Earlier this year, we got a good look at just how much electricity it takes to mine Bitcoin these days, with reports showing that Bitcoin mining alone uses up more electricity than the entire country of Argentina. Now, a new report has come out, showing in detail just how much energy crypto mining is using today.
In a new study analysis from The New York Times, we get a good look at just how ridiculous mining’s energy consumption has turned out to be. Today, Bitcoin mining is responsible for around 0.5% of the world’s energy consumption, using 10 times more than the process required just five years ago.
Overall, mining uses around 91 terawatt-hours of electricity in a year. For a bit of comparison, that is more than the entire country of Finland, which has a population of around 5.5 million people. For those in the United States, that’s more than the entire state of Washington.
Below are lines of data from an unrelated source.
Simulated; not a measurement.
{"formula": "NiCm6Si2S14", "space_group": "P3", "property": "refractive index and optical absorption", "method": {"name": "r²SCAN by independent particles, moved to HSE06's gap, without excitons, local fields, phonons or spin–orbit coupling", "program": "dft", "known_error": "We have no test on magnets, and in our tests on 54 other crystals with direct gaps over 1.2 eV, it missed the refractive index measured below the gap by 3% on average."}, "notes": ["In a magnet one shift for all transitions is crude, and those within an ion's own shell, which colour many such crystals, are missing. If p, d or f levels of Cm form a band edge, spin–orbit coupling mixes them, which can brighten a weak or forbidden transition, though not one that parity forbids. r²SCAN misplaces the f levels of Cm, so the transitions from or to them are unreliable.", "HSE06 can open a false gap in a magnetic chalcogenide, pnictide or intermetallic compound of V, Cr, Fe, Co or Ni that is really a metal, or make a real gap far too wide: in one of our tests three times the measured one.", "The onsets share the error of HSE06's gap. We have no test on such magnets, and in our tests on four magnetic dioxides of actinides HSE06 missed the measured gap by 0.3 eV on average.", "The remaining notes are on the crystal's structure and ground state.", "Nearly all the compounds of Cm from which the hull is built are copies of like elements' compounds, so a missing competing phase is likelier than usual.", "r²SCAN can choose the wrong magnetic order, or give one to a crystal that really has none."], "caution": "The crystal's structure or ground state is in some doubt; see the notes after the results.", "values": {"refractive_index_at_long_wavelengths": 2.54, "electronic_permittivity": 6.45, "refractive_index_at_589_nm": 2.67, "refractive_index_at_589_nm_by_polarisation": {"across c": 2.68, "along c": 2.65}, "birefringence_at_long_wavelengths": 0.027, "birefringence_at_589_nm": 0.032, "abbe_number": 14, "onset_of_direct_absorption_at_1_per_μm_eV": 3.0, "onset_above_band_gap_eV": 0.09, "onset_of_direct_absorption_at_10_per_μm_eV": 3.74, "direct_absorption_at_589_nm_per_μm": 0, "efficiency_of_an_ideal_solar_cell_0.5_μm_thick_by_direct_absorption_percent": 4.3}, "structure": {"cell": {"a": 10.019, "c": 5.701}, "sites": [["Ni", "1a", 0, 0, 0.0004], ["Cm", "3d", 0.1269, 0.3554, 0.727], ["Cm", "3d", 0.3563, 0.2306, 0.2276], ["Si", "1b", "1/3", "2/3", 0.138], ["Si", "1c", "2/3", "1/3", 0.6441], ["S", "1b", "1/3", "2/3", 0.5053], ["S", "1c", "2/3", "1/3", 0.0111], ["S", "3d", 0.0846, 0.242, 0.2336], ["S", "3d", 0.1092, 0.5853, 0.9947], ["S", "3d", 0.2408, 0.1537, 0.7636], ["S", "3d", 0.5222, 0.1094, 0.5002]], "relaxed_in": "r²SCAN", "starting_structure": "a guess, made by putting other elements into another crystal's structure, with its cell estimated from like compounds, by learned potentials and a fit to DFT's volumes"}, "ground_state": {"method": "r²SCAN", "program": "dft", "energy_above_hull_meV_per_atom": 0, "magnetic_order": "antiferromagnetic"}, "notes_on_the_results": {"notes": ["Every transition is moved up by 1.16 eV, which makes the least direct gap 2.95 eV, as in HSE06. The band gap in HSE06 is 2.91 eV, and without phonons nothing is absorbed between the two.", "The transition across r²SCAN's least direct gap is forbidden or nearly so: its Kane energy 2|p|²/m is under 0.01 eV. The first transition at that point whose mean Kane energy is 1 eV or more lies 2.09 eV higher.", "The polarisations' onsets lie close together: their spread, from where one reaches 1 per μm to where all do, is 0.03 eV.", "Up to 10 eV, the mean ε₂, smoothed by 0.1 eV, has peaks of 0.94 at 3.3 eV and 9.8 at 7.0 eV.", "Sunlight (AM1.5G) offers 2.4 mA/cm² above the band gap of 2.91 eV, of which a film 500 nm thick on a mirror, with no reflection at its front, absorbs 1.8. With only the radiative loss of a perfect absorber with that gap, a film's efficiency would be 4.3%.", "The remaining notes are on the crystal's structure and ground state.", "Without a U, the gap in r²SCAN of a compound with moments on an open d shell can be several times too narrow."]}, "run_times": {"this_property": ["HSE06 single point with band energies (46 atoms, 9 k-points, bands at 2 k-points, spin-polarised): 18 min on 32 vCPUs (Intel Xeon).", "r²SCAN single point with independent-particle optics, 2 runs (46 atoms, 4×4×4 k-mesh, spin-polarised): 4.7 min (1 k-point for the optics, 229 empty bands) and 1.8 h (340 empty bands, k·p interpolation between the k-points) on 16 vCPUs (Intel Xeon).", "Together these used 40 vCPU-hours."]}}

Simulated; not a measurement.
{"film": "amorphous Sc₂O₃", "gas": "H₂O", "method": "Plane-wave PAW DFT in VASP 6.6.1, at Γ, in fixed periodic cells with one neutral molecule or atom of the gas. The learned potential PET-MAD-S 1.6, with D3, proposed the sites and paths, and chose the optimiser's steps. Any structure here was then relaxed on r²SCAN+rVV10's own forces, with a cutoff of 400 eV and VASP's standard PAW datasets for most non-metals. Those settings also gave the vibrations, and leave multiple bonds such as N₂'s about 1% too long. Energies are single points at those structures, with more accurate datasets and a cutoff of 600 eV, in r²SCAN+rVV10, rev-vdW-DF2, PBE0-D3(BJ) and r²SCAN. The last lacks long-range dispersion, and any of them may prefer another site or path than the first's. Spin is assumed to be absent. Energies have no zero-point or thermal term, unless they say so.", "cells": "The film is modelled by 6 periodic cells, with no surface, which were chosen from 11 for a low energy, a wide gap and few dangling bonds. First the learned potential PET-MAD-S 1.6 quenched them from the melt at about 300 K/ps, with springs to keep hot anions from pairing. r²SCAN, in an earlier build of our DFT code, then aged each by keeping whichever of over 100 local disturbances lowered it, and r²SCAN+rVV10 relaxed it to zero stress. This case tried 5 of them, with their atoms relaxed again in VASP.", "check_against_measurements": "This case has no verdict of its own. r²SCAN+rVV10's medians, with zero-point energy, were compared with measurements by marks that were set beforehand. Plain, melt-quenched amorphous SiO₂ passes, against silica glass. For He, Ne, H₂, O₂, Ar and N₂ the barriers to diffusion are off by 0.11 eV (14%) on average, and the permeabilities, at 200 to 1,000 °C, by a factor of 5. With Kr too, the permeabilities' activation energies are off by 0.16 eV (19%). Ar's barriers are too high, and O₂'s and N₂'s too low. SiO₂ of ordinary density that was built by bond switching is too open: its permeabilities are about 30 times too high, and their activation energies just miss their mark of 25%. A looser set of four barriers to diffusion, whose real films may differ from these cells, is off by 44%, and misses its mark of 35%. He's in amorphous ZrSiO₄ is within 1%, and water's is too low by under 10% in SiO₂ and by about a quarter in porous SiCOH, but H₂'s in hydrogenated carbon is six times too high. Against membranes that probably have pores or defects, with no mark, the activation energies of He and H₂ in SiC:H are six to eight times too high, and in the most methylated SiCOH, He's is about 20% too high and CO₂'s a third of the measured one. So a deposited film may pass a gas far more easily than these cells do.", "known_errors": "These are of the barrier to permeation in r²SCAN+rVV10, with percentages of the values' mean size. A case's cells scatter by 0.42 eV (37%) on average, as a standard deviation, so a median of five is itself rough. In cells of 22 films, nearly all of light elements, eight k-points or single points in a second code (our DFT code) each moved it by under 0.01 eV (under 1%) on average. Relaxing at the final settings moved it by 0.02 eV (1%), mostly through one cell that fell by a fifth. In the learned potential, eight copies of the cell with one molecule lowered it by 0.04 eV (3%) on average, and by up to 0.12 eV, in the 20 that converged. A harder search from another seed gave the same value, to 0.03 eV, in 24 of 28 cells, a lower one in two, a higher one in one, and no path in one. Like searches in other cells suggest that a few percent are 25% or more too high, from a missed path.", "film_alone": {"atoms_in_a_cell": {"O": 63, "Sc": 42}, "density_g_per_cm3": 3.84, "median_gap_at_Γ_eV": {"r²SCAN+rVV10": 4.22, "rev-vdW-DF2": 3.73, "PBE0-D3(BJ)": 6.22, "r²SCAN": 4.23}}, "definitions": "A cell's path is the lowest that was found on which the gas can go on without end, in any one direction, through the periodic film. A window is a narrow place between two voids, and a top is a maximum of the energy along a path. The barrier to permeation is the highest top's energy minus the free gas's, and is negative where the whole path lies below that. The barrier to diffusion is that top's energy minus the cell's lowest site's, for a gas that has come to equilibrium among the sites. The gas has to stay whole, with no new covalent bond, though it may bind to a metal's ion, and H₂O, NH₃, HF and H₂ to any cation. Nothing here includes pinholes, cracks, grain boundaries, pores wider than a cell or transport after a reaction, any of which can carry far more in a real film.", "cells_with_a_value": 0, "doubts": ["Some of these results are doubtful; see the notes after them."], "notes_on_the_results": {"doubts": ["The gas broke up or bonded to the film in 397 of the learned potential's 550 relaxations to a site. Those runs are left out. Many starts force it into tight places, so that share isn't a likelihood. Such a reaction could hold it more tightly, or carry it through in another form. A path also has to go round any hop in which it reacts, which can make the barrier far higher.", "There is no value in cells 1, 2 and 5. The gas that the learned potential was shown reacted in at least four fifths of its first relaxations, so no path was searched for.", "There is no value in cells 3 and 4. The learned potential found no endless path on which the gas that it was shown stays whole, so DFT had none to try."]}, "run_times": ["r²SCAN+rVV10 relaxation and vibrations of the free gas, in VASP (3 atoms): 507 s on 16 vCPUs (Intel Xeon).", "single points in r²SCAN+rVV10, then rev-vdW-DF2, then r²SCAN, then PBE0-D3(BJ), in VASP, 11 runs (3 to 108 atoms): 158 to 5,820 s each on 16 vCPUs (AMD EPYC, Intel Xeon).", "r²SCAN+rVV10 relaxation of the film alone, in VASP, 9 runs (105 atoms): 303 to 1,465 s each on 16 vCPUs (AMD EPYC, Intel Xeon).", "the search for sites and paths with the learned potential PET-MAD-S 1.6, 5 runs (108 atoms): 600 to 1,696 s each on 16 vCPUs (AMD EPYC).", "r²SCAN+rVV10 relaxation of the gas at a site, in VASP, 12 runs (108 atoms): 279 to 676 s each on 16 vCPUs (AMD EPYC, Intel Xeon).", "single points in r²SCAN+rVV10, in VASP, 5 runs (105 atoms): 434 to 682 s each on 16 vCPUs (AMD EPYC, Intel Xeon).", "r²SCAN+rVV10 vibrations of the gas in the held film, in VASP, 5 runs (108 atoms): 1,196 to 3,576 s each on 16 vCPUs (AMD EPYC, Intel Xeon)."]}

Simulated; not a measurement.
{"formula": "LaGd2Mg3Pd2Au", "space_group": "Amm2", "property": "electric field gradients and quadrupole couplings", "method": {"name": "r²SCAN", "program": "our DFT code", "known_error": "In our tests on 74 crystals, none a known magnet or with a U, 83 quadrupole couplings lay typically 10% from the measured ones, but small ones can be far off, and in four salts with nearly degenerate d orbitals Fe's Mössbauer splittings were mostly 1.6 to 3 times too large."}, "notes": ["The gradients are for atoms at rest. Vzz is the tensor's principal value of largest size. A coupling is the size of eQVzz/h, for the isotope's tabulated quadrupole moment Q (Stone, IAEA, INDC(NDS)-0833, 2021). A site's number counts its element's sites in the structure's order. The gradients are calculated with harder PAW data than usual, which can change the gradients at elements other than Au by about a tenth.", "Spin–orbit coupling is left out, which can move the gradients at and beside Gd and Au. In our tests it moved some heavy elements' by next to nothing, and Bi's in Bi₂Se₃ by over half.", "The gradient at Pd is what is left of large parts that cancel. In our repeats of gradients over 0.3 × 10²¹ V/m² that passed our other checks, our DFT code's and VASP's sizes differed by over a quarter at 3 of 36 sites of Pd and 12 of 55 of Pt.", "The gradient at Gd is less sure than the known error says: in our tests on three metals, Gd's was 0.4 to 1.6 times the measured one.", "The gradients are those of the magnetic state, whose order, uneven filling of the orbitals or slight distortion can give a site a gradient or an asymmetry that the structure's symmetry forbids. Where it makes a site's atoms differ, the largest is given. An NQR line leaves out the hyperfine field of that order, which would split it.", "The remaining notes are on the crystal's structure and ground state.", "r²SCAN can choose the wrong magnetic order in a metal."], "caution": "Some of these results are doubtful; see the notes after them.", "values": {"sites": {"La": {"Vzz_1e21_V_per_m2": -0.87, "asymmetry": 0.87, "isotope": "139La", "quadrupole_coupling_size_MHz": 4.35, "highest_NQR_line_MHz": 0.857}, "Gd": {"Vzz_1e21_V_per_m2": -4.34, "asymmetry": 0.41, "isotope": "155Gd", "quadrupole_coupling_size_MHz": 133, "highest_NQR_line_MHz": 68.4}, "Mg1": {"Vzz_1e21_V_per_m2": 0.24, "asymmetry": 0.17, "isotope": "25Mg", "quadrupole_coupling_size_MHz": 1.18, "highest_NQR_line_MHz": 0.351}, "Mg2": {"Vzz_1e21_V_per_m2": 0.51, "asymmetry": 0.84, "isotope": "25Mg", "quadrupole_coupling_size_MHz": 2.46, "highest_NQR_line_MHz": 0.669}, "Pd": {"Vzz_1e21_V_per_m2": 9.97, "asymmetry": 0.67, "isotope": "105Pd", "quadrupole_coupling_size_MHz": 159, "highest_NQR_line_MHz": 44.5}}}, "structure": {"cell": {"a": 4.106, "b": 13.125, "c": 7.677}, "sites": [["La", "2a", 0, 0, 0], ["Gd", "4d", 0, 0.2073, 0.3715], ["Mg", "2b", 0.5, 0, 0.3414], ["Mg", "4e", 0.5, 0.1244, 0.698], ["Pd", "4e", 0.5, 0.1684, 0.0802], ["Au", "2a", 0, 0, 0.5751]], "relaxed_in": "r²SCAN", "starting_structure": "a calculated one from the Open Quantum Materials Database"}, "ground_state": {"method": "r²SCAN", "program": "our DFT code", "energy_above_hull_meV_per_atom": 5, "magnetic_order": "antiferromagnetic"}, "notes_on_the_results": {"notes": ["By Löwdin's projections, Au's d orbitals hold 9.73 electrons, and dxy + dx²−y² − (dxz + dyz)/2 − dz² is −0.04, with z along the axis of Vzz. These counts move charge from anions to cations, so they compare only between sites with like neighbours, and to about 0.03 electron. A positive imbalance makes Vzz more positive, but uneven p orbitals, which aren't counted, often outweigh it.", "At La, Gd, Mg1, Mg2 and Pd, a coarser mesh of k-points may change the gradient by up to a quarter, or by 0.04 × 10²¹ V/m² where it is small.", "Where the asymmetry is near 1, Vzz's sign and axis say little."]}, "run_times": {"this_property": ["Our DFT code, r²SCAN single point with electric field gradients, 2 runs (18 atoms, spin-polarised, 800 eV cutoff): 2.6 min (240 k-points) and 12 min (480 k-points) on 16 vCPUs (AMD EPYC).", "Our DFT code, r²SCAN single point (18 atoms, 240 k-points, spin-polarised): 59 s on 16 vCPUs (AMD EPYC).", "Together these used 4.2 vCPU-hours."]}}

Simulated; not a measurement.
{"formula": "Sr3CaTa2O9", "space_group": "P2_1/c", "property": "relaxed structure and formation energy", "method": {"name": "r²SCAN", "program": "dft", "known_error": "On oxides and halides in our tests, it missed measured formation enthalpies by 0.07 eV per atom and volumes by 1% on average. Its competing phases and elements may have used any of our builds. Put on one zero, their energies agreed within 0.13 meV per atom in nine of ten, but about one magnetic run in fifty ended in another state."}, "notes": ["A learned potential took the relaxation's first steps, and DFT finished it. No distortion of lower symmetry was looked for, except any that an order of spins or orbitals brings, so the crystal may be unstable against one.", "The values with spin–orbit coupling rest on a further run, with no atom moved. All the others leave it out.", "The hull is built from a list of measured and predicted phases of these elements, in the same method. Most of those were relaxed by a learned potential and then loosely by DFT, which in a few left the potential's cell as it was.", "In our tests the cohesive energies of 22 transition metals missed by 0.4 eV per atom on average, and a compound carries its elements' errors in proportion.", "A label such as Sr1 counts that element's sites, in the structure's order.", "The formation energy is relative to fcc Sr (ferromagnetic in r²SCAN, unlike the real metal; the moments lower that metal by about 8 meV per Sr atom), fcc Ca, bcc Ta and O₂ molecules.", "Our list of phases has no other structure of this formula, so none was compared.", "In a wide-gap oxide of Ti, V, Nb, Ta, Mo or W, the gap in r²SCAN is typically 0 to 15% below the measured edge of absorption, by our tests."], "structure": {"cell": {"a": 14.228, "b": 5.806, "c": 9.969, "beta": 90.19}, "sites": [["Sr", "4e", 0.0831, 0.0373, 0.3354], ["Sr", "4e", 0.2522, 0.5313, 0.508], ["Sr", "4e", 0.4114, 0.0327, 0.6672], ["Ca", "2a", 0, 0, 0], ["Ca", "2b", 0.5, 0, 0], ["Ta", "4e", 0.1645, 0.5052, 0.1719], ["Ta", "4e", 0.3348, 0.0037, 0.3388], ["O", "4e", 0.0663, 0.1891, 0.6035], ["O", "4e", 0.093, 0.7225, 0.6342], ["O", "4e", 0.1193, 0.0231, 0.8517], ["O", "4e", 0.2267, 0.5153, 0.9837], ["O", "4e", 0.2509, 0.2184, 0.2186], ["O", "4e", 0.273, 0.7231, 0.2408], ["O", "4e", 0.3797, 0.2277, 0.9304], ["O", "4e", 0.4043, 0.6989, 0.9536], ["O", "4e", 0.4333, 0.0203, 0.2082]], "relaxed_in": "r²SCAN", "before_relaxation": {"source": "a guess, made by putting other elements into another crystal's structure, and relaxing or resizing it with learned potentials", "space_group": "P2_1/c", "cell": {"a": 14.219, "b": 5.807, "c": 9.974, "beta": 90.23}, "sites": [["Sr", "4e", 0.0833, 0.0362, 0.3353], ["Sr", "4e", 0.2522, 0.5296, 0.5077], ["Sr", "4e", 0.4111, 0.0312, 0.6667], ["Ca", "2a", 0, 0, 0], ["Ca", "2b", 0.5, 0, 0], ["Ta", "4e", 0.1646, 0.5051, 0.1716], ["Ta", "4e", 0.3349, 0.0034, 0.3386], ["O", "4e", 0.0662, 0.1888, 0.6034], ["O", "4e", 0.0934, 0.7222, 0.6338], ["O", "4e", 0.1192, 0.023, 0.8515], ["O", "4e", 0.2265, 0.5146, 0.9838], ["O", "4e", 0.2513, 0.2192, 0.2187], ["O", "4e", 0.2731, 0.724, 0.2404], ["O", "4e", 0.3802, 0.2295, 0.9311], ["O", "4e", 0.4032, 0.701, 0.9539], ["O", "4e", 0.4339, 0.0201, 0.2088]]}}, "values": {"formation_energy_eV_per_atom": -3.337, "energy_above_hull_meV_per_atom": 0, "cohesive_energy_eV_per_atom": 6.6, "band_gap_eV": 4.31, "gap_is_direct": true, "least_direct_gap_eV": 4.31, "density_g_per_cm3": 6.52, "volume_Å3_per_atom": 13.73, "magnetic_order": "none", "formation_energy_with_spin_orbit_eV_per_atom": -3.336, "band_gap_with_spin_orbit_eV": 4.22, "least_direct_gap_with_spin_orbit_eV": 4.22, "dimensions_of_bonding": 3, "is_polar": false, "nearest_neighbours_Å": {"Ta–O": 1.91, "Ca–O": 2.26, "Sr–O": 2.47}, "neighbours": {"Sr1": "12 O (8 at 2.51 to 2.88 and 4 at 3.30 to 3.50 Å)", "Sr2": "10 O at 2.47 to 3.27 Å [2 more O at 3.41 to 3.44 Å]", "Sr3": "10 O at 2.52 to 3.25 Å [1 more O at 3.45 Å]", "Ca1 and Ca2": "6 O at 2.26 to 2.29 Å [CaO₆ octahedron, angles 86 to 94°]", "Ta1 and Ta2": "6 O at 1.91 to 2.12 Å [TaO₆ octahedron, uneven bonds, angles 86 to 94°]", "O1, O7 and O8": "1 Ta at 1.91 to 1.92 Å, 1 Ca at 2.26 to 2.28 Å and 3 Sr at 2.48 to 3.05 Å", "O2": "1 Ta at 1.92 Å, 1 Ca at 2.28 Å and 3 Sr (1 at 2.51, 1 at 2.82 and 1 at 2.88 Å)", "O3": "1 Ta at 1.91 Å, 1 Ca at 2.26 Å and 3 Sr (1 at 2.47, 1 at 2.61 and 1 at 3.30 Å)", "O4": "2 Ta at 2.08 and 2.12 Å (158° apart) and 4 Sr (2 at 2.54 to 2.67 and 2 at 3.20 to 3.21 Å)", "O5 and O6": "2 Ta at 2.09 to 2.12 Å (157 to 158° apart) and 3 Sr at 2.55 to 2.90 Å", "O9": "1 Ta at 1.92 Å, 1 Ca at 2.29 Å and 4 Sr (2 at 2.55 to 2.65 and 2 at 3.25 to 3.27 Å)"}, "shortest_distances_of_other_pairs_Å": {"Sr–Ca": 3.36, "Sr–Ta": 3.37}, "lowest_mixture_of_other_formulas": [{"formula": "Sr5Ta4O15", "space_group": "P-3c1", "share_of_atoms": 0.533, "formation_energy_eV_per_atom": -3.329, "structure_is_from": "the Materials Project"}, {"formula": "Sr4Ta2O9", "space_group": "P2_1/c", "share_of_atoms": 0.333, "formation_energy_eV_per_atom": -3.276, "structure_is_from": "Alexandria"}, {"formula": "CaO", "space_group": "Fm-3m", "share_of_atoms": 0.133, "formation_energy_eV_per_atom": -3.219, "structure_is_from": "the Materials Project"}], "energy_above_that_mixture_meV_per_atom": -41}, "notes_on_the_results": {"notes": ["Through its 12 O, Sr1 shares faces with 5 Sr, 3 Ca and 5 Ta, an edge with 1 Sr, and corners with 11 Sr. Through its 10 O, Sr2 shares faces with 4 Sr, 1 Ca and 3 Ta, edges with 2 Sr, 1 Ca and 3 Ta, and corners with 8 Sr. Through its 10 O, Sr3 shares faces with 2 Sr, 1 Ca and 3 Ta, edges with 4 Sr, 2 Ca and 2 Ta, and corners with 9 Sr. Through its 6 O, Ca1 shares faces with 6 Sr, edges with 2 Sr, and corners with 6 Ta. Through its 6 O, Ca2 shares faces with 4 Sr, edges with 4 Sr, and corners with 6 Ta. Through its 6 O, Ta1 shares faces with 6 Sr, edges with 2 Sr, and corners with 3 Ca and 3 Ta (Ta–O–Ta 157 to 158°). Through its 6 O, Ta2 shares faces with 5 Sr, edges with 3 Sr, and corners with 3 Ca and 3 Ta (Ta–O–Ta 157 to 158°).", "The relaxed crystal is itself among the listed phases, one built by analogy with a form of Sr₃CaRu₂O₉.", "No moments survive from a start with parallel spins.", "The band gap is direct, at Γ. The valence bands are as high at the zone-boundary point k = (0.5, 0, 0), to within 0.01 eV. Here k is in the reciprocal axes of the conventional cell."]}, "run_times": {"relaxation_and_ground_state": ["The learned potential PET-MAD, first guess at the structure, which DFT may not use (60 atoms): 25 s on 4 vCPUs (AMD EPYC).", "r²SCAN single point, 2 runs (60 atoms): 21 s (12 k-points, spin-polarised) and 28 s (48 k-points) on 16 vCPUs (AMD EPYC).", "r²SCAN single point (60 atoms, 8 k-points): 32 s on 4 vCPUs (AMD EPYC).", "r²SCAN relaxation (60 atoms, 12 k-points, 5 steps): 24 s on 16 vCPUs (AMD EPYC).", "r²SCAN single point with band energies, 2 runs (60 atoms, 12 k-points): 28 s (bands at 26 k-points) and 39 s (bands at 45 k-points) on 16 vCPUs (AMD EPYC).", "r²SCAN+SOC single point with band energies (60 atoms, 8 k-points, bands at 12 k-points): 73 s on 16 vCPUs (AMD EPYC).", "Together these used 61 vCPU-minutes."]}}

This insane amount of energy usage is an overwhelming contrast to how much energy Bitcoin mining used in the past. The analysis notes that to mine a Bitcoin in 2009, all you needed was a home computer and a few seconds of your home electricity. Now, you’d need thousands of dollars worth of computers and about $12,500 worth of home energy to mine just one coin.
These changes can’t be too surprising, considering Bitcoin’s massive increase in price. Bitcoins were virtually worthless in 2009, but that’s far from the case. As of right now, Bitcoin is worth almost $47,000, and that’s not even near the $65,000 price it reached earlier this year.
Bitcoin’s energy consumption is obviously a great concern for many who are skeptical about the cryptocurrency’s legitimacy. Although there are some places that are more accepting of the currency as legitimate, like El Salvador, the energy consumption issue will likely need to be addressed before Bitcoin can become a more accepted currency around the world.